[nycphp-talk] talk Digest, Vol 41, Issue 5
Gary Mort
garyamort at gmail.com
Tue Mar 9 13:47:51 EST 2010
On Tue, Mar 9, 2010 at 11:50 AM, Mitch Pirtle <mitch.pirtle at gmail.com> wr
>
> Seriously though: Take whatever popular PHP CMS you might have laying
> around, and consider what it would take to migrate content from one
> existing website to another website that also already has its own
> content... I'm willing to bet all that data is "unique" to a bunch of
> incrementally selected, absolutely meaningless integers.
>
Content doesn't worry me. What gives me fits are configurations.
Content is easy to migrate, add 100 or 1000 to all the id fields of the
source data, set a new auto-increment number on the target database to be
higher than the highest number. Export, import, call it a day.

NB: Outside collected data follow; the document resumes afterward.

Relaxed crystal structures

PtI2Br2 (Cmmm), relaxed in rev-vdW-DF2:
{"group": "Cmmm", "cell": {"a": 8.325, "b": 8.987, "c": 4.003}, "sites": [["Pt", "2a", 0, 0, 0], ["I", "4j", 0, 0.2015, 0.5], ["Br", "4g", 0.3015, 0, 0]]}

PtI4 (C2/c), relaxed in rev-vdW-DF2:
{"group": "C2/c", "cell": {"a": 12.591, "b": 7.932, "c": 6.91, "beta": 88.98}, "sites": [["Pt", "4e", 0, 0.1235, 0.25], ["I", "8f", 0.1205, 0.1214, 0.9228], ["I", "8f", 0.8744, 0.3633, 0.1085]]}

PtI4 (Cmmm), relaxed in rev-vdW-DF2:
{"group": "Cmmm", "cell": {"a": 8.838, "b": 9.363, "c": 4.021}, "sites": [["Pt", "2a", 0, 0, 0], ["I", "4j", 0, 0.1931, 0.5], ["I", "4g", 0.3114, 0, 0]]}

PtI2Br2 (Cmmm), relaxed in rev-vdW-DF2:
{"group": "Cmmm", "cell": {"a": 8.808, "b": 9.354, "c": 3.697}, "sites": [["Pt", "2a", 0, 0, 0], ["Br", "4j", 0, 0.1817, 0.5], ["I", "4g", 0.3211, 0, 0]]}

PtI2Br2 (I4/mmm), relaxed in rev-vdW-DF2:
{"group": "I4/mmm", "cell": {"a": 5.581, "c": 9.449}, "sites": [["Pt", "2a", 0, 0, 0], ["I", "4c", 0, 0.5, 0], ["Br", "4e", 0, 0, 0.2591]]}

Pt2Te3 (P-3m1), relaxed in rev-vdW-DF2:
{"group": "P-3m1", "cell": {"a": 8.101, "c": 5.02}, "sites": [["Pt", "1a", 0, 0, 0], ["Pt", "3e", 0.5, 0, 0], ["Te", "6i", 0.8288, 0.1712, 0.2456]]}

PdPtI8 (Cmmm), relaxed in rev-vdW-DF2:
{"group": "Cmmm", "cell": {"a": 8.821, "b": 9.436, "c": 8.043}, "sites": [["Pt", "2a", 0, 0, 0], ["Pd", "2d", 0, 0, 0.5], ["I", "8n", 0, 0.1901, 0.2511], ["I", "4g", 0.309, 0, 0], ["I", "4h", 0.3288, 0, 0.5]]}

PdPtI8 (Pmmm), relaxed in rev-vdW-DF2:
{"group": "Pmmm", "cell": {"a": 8.817, "b": 9.444, "c": 4.018}, "sites": [["Pt", "1a", 0, 0, 0], ["Pd", "1f", 0.5, 0.5, 0], ["I", "2n", 0, 0.191, 0.5], ["I", "2p", 0.5, 0.3112, 0.5], ["I", "2i", 0.3109, 0, 0], ["I", "2k", 0.173, 0.5, 0]]}

Relaxed structures: CuIn2PS2

The amount of As in CuIn2PS2 was varied, by putting it in place of one S atom in cells of 30 and 12 atoms. In each cell the atoms and the lattice relaxed.

As substituting for S in CuIn2PS2 (I-4m2), 10% As, spin-polarized, relaxed in PBEsol (VASP):
30
Lattice="4.0406 8.0248 0 8.0692 -4.0063 0 2.0143 -6.0156 -8.3313" pbc="T T T"
Cu 10.097 -6.039 -8.312
Cu 6.042 -1.974 -8.312
Cu 6.055 2.009 -8.309
As 10.09 0.006 -7.39
S 10.135 -8.027 -7.151
S 6.004 0.014 -7.151
S 6.069 -3.966 -7.147
S 10.07 -4.046 -7.147
In 8.112 0.003 -5.743
In 12.067 0.009 -5.743
In 4.05 -4.021 -5.643
In 8.069 -4.006 -5.622
In 4.019 0.015 -5.643
P 4.035 2.036 -4.151
P 8.075 1.982 -4.151
P 8.102 -6.044 -4.148
P 4.035 -2.003 -4.13
P 8.036 -1.969 -4.148
In 10.069 -1.972 -2.673
In 6.055 2.009 -2.668
In 10.11 1.984 -2.673
In 2.023 -1.996 -2.617
In 6.046 -2.01 -2.617
S 1.996 0.04 -1.143
S 6.083 0.022 -1.135
S 10.09 0.006 -1.13
S 6.027 3.997 -1.135
S 10.114 3.979 -1.143
Cu 4.035 0.144 -0.079
Cu 8.074 3.875 -0.079

As substituting for S in CuIn2PS2 (I-4m2), 25% As, relaxed in PBEsol (VASP):
12
Lattice="-4.0667 3.9698 0 -4.0645 -3.9677 0 2.0323 1.9839 8.4684" pbc="T T T"
As -4.066 1.985 1.032
S -4.065 -1.983 1.287
In -6.023 2 2.713
In -2.109 1.971 2.713
P -2.033 0.001 4.307
P -2.034 3.969 4.266
In -4.087 0.004 5.758
In -4.045 3.967 5.758
S -4.066 1.985 7.31
S -0.001 1.984 7.301
Cu -2.033 -1.837 8.416
Cu -2.033 1.838 8.416

Relaxed structures: CaAgP

One point defect at a time was put into CaAgP: P vacancy (next to 6 Ag and 3 Ca); Ca interstitial. The perfect cell has 27 atoms. Its lattice was held, and the atoms relaxed.

A neutral P vacancy (next to 6 Ag and 3 Ca) in CaAgP (P-62m), 27-atom cell, relaxed in PBE (GPAW):
{"group": "R3m", "cell": {"a": 12.241, "c": 12.605}, "sites": [["Ag", "9b", 0.1596, 0.0798, 0.0019], ["Ag", "9b", 0.1604, 0.0802, 0.3325], ["Ag", "9b", 0.1719, 0.086, 0.6659], ["Ca", "9b", 0.059, 0.5295, 0.1681], ["Ca", "9b", 0.0591, 0.5296, 0.499], ["Ca", "9b", 0.0647, 0.5323, 0.8327], ["P", "3a", 0, 0, 0.5051], ["P", "3a", 0, 0, 0.8277], ["P", "18c", 0.002, 0.3335, 0]]}

A neutral Ca interstitial in CaAgP (P-62m), 27-atom cell, relaxed in PBE (GPAW):
28
Lattice="3.5336 -6.1205 -4.2017 -7.0673 0 -4.2017 3.5336 6.1205 -4.2017" pbc="T T T"
Ag -0.593 -1.027 -11.754
P 0.484 0.839 -10.345
Ag -1.072 -1.857 -9.155
Ag 1.373 -0.812 -8.693
Ag -1.389 0.783 -8.693
Ca 1.058 1.832 -7.814
Ca -1.726 -2.99 -6.564
Ca 3.832 -0.094 -6.587
Ca -1.997 3.271 -6.587
P -0.151 -0.261 -6.36
Ca 1.501 -2.633 -6.283
Ca -3.031 -0.017 -6.283
Ca 0.381 -5.935 -6.175
Ca -5.33 -2.638 -6.175
Ca 2.059 3.566 -5.581
Ag 1.674 -0.029 -4.402
Ag -0.862 1.436 -4.402
P 3.494 -1.985 -4.296
P -3.466 2.033 -4.296
Ag 2.741 -4.468 -4.226
Ag -5.24 0.14 -4.226
P 3.505 1.772 -4.226
P -0.218 3.922 -4.226
P 0.166 -3.901 -4.087
P -3.461 -1.807 -4.087
Ag -0.839 -1.454 -4.088
Ca 1.35 2.339 -2.349
P -0.069 -0.119 -1.904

But when you have a bunch of keyword lookup fields and have tied all THAT
together by id numbers...that can get...interesting.
Especially when your mapping one set of string data to another and half of
them don't directly correlate.
Now there I can see a good argument to forgetting the id mapping to the
keyword table. Instead, you build the a keyword table with just the
keywords themselves.
It means a little more work when you have to change a keyword because
company A changed their name to Z... so every record with an A in it has to
be updated[or maybe you cheat and include a second column in your keyword
table, "formerly known as" - and whenever a record is retrieved that does
not have a match in the parent table, you go out and grab the parent...
That works well for speedier migration/changing. It runs into problems
when you have 2 keywords that where reworded a number of times and at
different points in time they both shared the same label.
It also means a lot more work in documenting your database.